There is one story which tells how money came to free Tindale from heavy debt and prepare the way for more Bibles. The Bishop of London, Tunstall, was set on destroying copies of the English New Testament. He therefore made a bargain with a merchant of Antwerp, to secure them for him. The merchant was a friend of Tindale, and went to him to tell him he had a customer for his Bibles, The Bishop of London. Tyndale agreed to give the merchant the Bibles to pay-off his debt and finance new editions of the Bible.
The final revision of the Tyndale translations was published in 1534, and that becomes the notable year of his life. In two years he was put to death by strangling in the Netherlands for the unrelated charges of teaching Lutheranism, and his body was burned. However, Tyndale may be considered the father of the King James Version (KJV) since much of his work was transferred to the KJV. The revisers of 1881 declared that while the KJV was the work of many hands, the foundation of it was laid by Tyndale, and that the versions that followed it were substantially reproductions of Tyndale's, or revisions of versions which were themselves almost entirely based on it.
The first "authorised version"
There appeared what is known as the Great Bible in 1539. It was made by Myles Coverdale, and much influenced by Tyndale. The Great Bible was issued to meet a decree that each church should make available in some convenient place the largest possible copy of the whole Bible, where all the parishioners could have access to it and read it at their will. The version gets its name solely from the size of the volume. That decree dates 1538, twelve years after Tyndale's books were burned, and two years after he was burned. The installation of these great books caused tremendous excitement as crowds gathered everywhere. Bishop Bonner caused six copies of the great volume to be located wisely throughout St. Paul's. He found it difficult to make people leave them during the sermons. He was so often interrupted by voices reading to a group, and by the discussions that ensued, that he threatened to have them taken out during the service if people would not be quiet. The Great Bible appeared in seven editions in two years, and continued in recognized power for thirty years. Much of the present English prayer-book is taken from it.

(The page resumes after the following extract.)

ML-r²SCAN+rVV10 gives single-layer MoSSe (S side down) contacted by thallium(0001) an energy per unit area to separate the interface into unrelaxed slabs of 0.5 J/m^2.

But this liberty was so sudden that the people naturally abused it. Henry became vexed because the sacred words "were disputed, rimed, sung, and jangled in every ale-house." There had grown up a series of wild ballads and ribald songs in contempt of "the old faith," while it was not really the old faith which was in dispute, but only foreign control of English faith. They had mistaken Henry's meaning. So Henry began to put restrictions on the use of the Bible. There were to be no notes or annotations in any versions, and those that existed were to be blacked out. Only the upper classes were to be allowed to possess a Bible. Finally, the year before his death, all versions were prohibited except the Great Bible, whose cost and size precluded secret use. The decree led to another great burning of Bibles in 1546 — Tyndale, Coverdale, Matthew—all but the Great Bible. The leading religious reformers took flight and fled to European Protestant towns like Frankfurt and Strassburg.
Under Edward VI, the regency cast off all restrictions on translation and publication of the Bible. The order for a Great Bible in every church was renewed, and there was to be added to it a copy of Erasmus's paraphrase of the four gospels. Nearly fifty editions of the Bible, in whole or in part, appeared in those six years.
The Geneva Bible
Then came Queen Mary who again gave in the nominal allegiance of England to the Roman control. But she missed the spirit of the people, who she thought were weary with the excesses of rabid Protestantism; but they were by no means ready to admit the principle of foreign control in religious matters. So the secret use of protestant translations of the Bible continued, despite official efforts to restore England to Catholic unity.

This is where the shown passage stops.